Some inflation researchers are more forgiving, though. “I think that this is a very intriguing line of research,” says Marc Kamionkowski of Johns Hopkins University. “The bounce scenarios, although not yet developed to the level that inflation has been developed, are promising, and it’s imperative to try to develop them further. This paper provides an interesting mathematical result, in a toy model,” he adds, referring to the idealized universe the researchers worked with.
Kallosh and others object to using quantum cosmology to describe a bounce, because the universe may not have been microscopically small at such a stage. “They have the collapse of a big universe—why should a big universe be different from what general relativity says?” Turok counters that any ultimate theory of the universe will have to incorporate quantum mechanics into general relativity, because the classical theory on its own is known to break down at certain extremes. “Nature is quantum,” he says. “We know that classical theories don’t make any sense at a very basic level.”
Turok and other critics of inflation have their own problems with the dominant theory. They charge that inflation requires unlikely circumstances to get started (a claim proponents disagree with) and that it does not resolve the specter of a singularity at the moment of the big bang itself. Furthermore, “inflation leads to this nightmare scenario of a multiverse,” Turok says, “which for some strange reason is surprisingly popular.”

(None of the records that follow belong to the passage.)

First-principles data

bare Mo(211) surface, recoil ejection of Mo from the surface, kick along the outward normal to the Mo atom, which has 8 Mo-Mo bonds to the surface and is outermost, 0.97 nm² cell at 0 K
functional: r²SCAN molecular dynamics
remark: not checked against measurements
estimated outward kinetic energy of the ejected Mo atom after a recoil of 7.444 eV: 0.31 eV
estimated outward kinetic energy of the ejected Mo atom after a recoil of 9.891 eV: 2.80 eV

DFT results

Li3Pa2PuSe6 [C2/m] by r²SCAN => V/N 23.7 Å³ per atom
calcium tin selenide CaSn2Se3 [Immm] by r2SCAN+rVV10 => V/N 26.8 Å³ per atom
DFT results

| Formula | System | Theory | Remark | Reaction energy of the ligand's uptake [eV] |
|---|---|---|---|---|
| bare (0001) surface of hexagonal La2O3 | reaction La(hfac)2* + Hhfac(g) → La(hfac)3* + H* (on O) at a top La atom (originally bonded to 6 O), surface unit cell of 1.20 nm² | ωB97M-V//r2SCAN+rVV10 | not checked against measurements; a state may be metastable; crowded by its periodic images | -2.38 |
| Ir(111) carrying one adatom | reaction Ir(hfac)2* + Hhfac(g) → Ir(hfac)3* + 0.5 H2(g) at the added Ir atom (originally bonded to 3 Ir), surface unit cell of 1.59 nm² | RPBE//r2SCAN+rVV10 | not checked against measurements | 1.21 |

crystal, space group, method, calculated band-gap energy [eV]
ordered Sr₀.₅Ca₀.₅O₂, C2/m, DD-RSH-CAM with spin-orbit coupling, 7.00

DFT results

| Compound | Case | Functional | Remark | Length of the jump through the saddle point [Å] | Greatest start-to-end displacement of an atom of the glass matrix in the activated hop [Å] | Energy barrier for that single jump from its higher-energy side at coarser settings [eV] | Diffusion barrier of that individual hop from its more stable site, with coarser settings [eV] |
|---|---|---|---|---|---|---|---|
| a-SiO2 | one Ne atom, one amorphous cell, at its Si6O6 ring bottleneck, nearest atom 2.3 Å from the center in the gas-free matrix, minimum penetrant–matrix distance Ne–O 2.51 Å | r2SCAN+rVV10 | a learned potential made the glass | 4.3 | 0.1 | 0.33 | 0.36 |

He suggests that the heated debate in the field and the heavy scrutiny new ideas receive will help scientists ultimately converge on a better theory of our origins. “People hold very strong opinions,” Turok says. “I freely admit I do and I freely admit my opinions aren’t shared by 95 percent of cosmologists. I’m actually critical of all these theories, including the ones I invented. But today we have spectacular observations pointing us at incredible simplicity in the universe. To me that means that all of our existing theories are way too complicated. The observations are pointing at simplicity and it’s our job to come up with a simple theory that will hopefully explain those.”